Some regulars decrying decision

On recent visits to the Palm Springs casino, the new rule was being embraced by several customers who were smoking while seated at the slots. However, it's also proven controversial among several other regulars, including some who have taken to social media to criticize the decision.

Among them is Palm Springs resident Tim Sigle, who wrote a post on a popular local Facebook page encouraging people to complain to casino staff about the return of smoking. The commenters on the post were a mix of smoking supporters and opponents. One said he had grown tired of having to walk out the door and around the corner like a criminal and would be returning to the casino now that he can smoke.

Sigle, meanwhile, said he is so upset by the decision to again allow smoking that he is now taking his business all the way to Indio.

“It’s kind of ridiculous that they think it would bring in more players or more money, I don’t see how,” he said. “I used to go in at least once in at least once a week to the Palm Springs one… but I’d rather drive all the way out to Fantasy Springs than deal with the cigarette smoke.”

Sigle said he thinks it is particularly ridiculous that the casino is again allowing smoking given that it just opened a 73,000-square-foot spa at the new tribal museum located across the street from the casino in April. The website for The Spa at Sec-he touts that visitors can soak in mineral spring water that “has proven benefits when it comes to both physical and emotional wellness.”

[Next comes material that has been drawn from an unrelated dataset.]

Relaxed crystal structures

SmLu3 (P63/mmc), relaxed in r2SCAN:
{"group": "P6_3/mmc", "cell": {"a": 7.085, "c": 5.651}, "sites": [["Sm", "2c", "1/3", "2/3", 0.25], ["Lu", "6h", 0.8358, 0.6716, 0.25]]}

John Mannion said he has been going to the casino two to three times a week since moving to Palm Springs from San Diego in March. For him, the biggest attraction has always been the steakhouse, which is right off the casino floor and which he considers to be the best in the city. But while he would often stop to gamble for an hour before or after his meal, he says doing so hasn’t held much appeal since the casino greenlit smoking.

“We don’t do that now, it’s just in and out,” he said. “Even in the steakhouse you can smell the smoke, which doesn’t make eating a $60 steak very enjoyable.”

Sigle and Mannion said they are particularly concerned about the impact the decision is having on the casino’s employees, some of whom Mannion says told him they only learned that smoking would again be allowed on the day it was reintroduced.

“Their health should matter,” Sigle said. “You’re putting them in there for their eight hour shifts right in all that cigarette smoke. I think that’s cruel.”

Beyond the second-hand smoke and resulting smell, Mannion said the cigarette smoking makes for a less clean atmosphere as there are now ashtrays all over the place and you might sit down at a machine and find yourself looking at a dirty one.

The decision to reallow smoking could also have impacts on those who go to the casino for other reasons beyond gambling and dining. The producer of the Jazzville jazz series held inside the casino’s non-smoking Cascade Lounge responded to Sigle’s post asking people not to boycott Jazzville, noting that the series is independent and that’s its “just a 15-second walk” from the casino entrance to the lounge.

But while the tribe has put its money on smoking, Sigle wonders how that bet could possibly pay off. Still, it's one the tribe is not alone in making. The Spotlight 29 casino allows smoking, while Casino Morongo limits it to a room containing about 100 slot machines.

In 2022, the California Department of Public Health reported that 6.2% of adults in the state reported currently smoking, a number the agency said was lower than ever before. Meanwhile, 4.3% reported vaping, a number that has remained relatively stable since the agency began tracking it in 2017.

“They're thinking like they're in Las Vegas or something and they're not,” Sigle said. “In California there are less smokers than ever before. Why would you try to cater to a minimum amount of people?"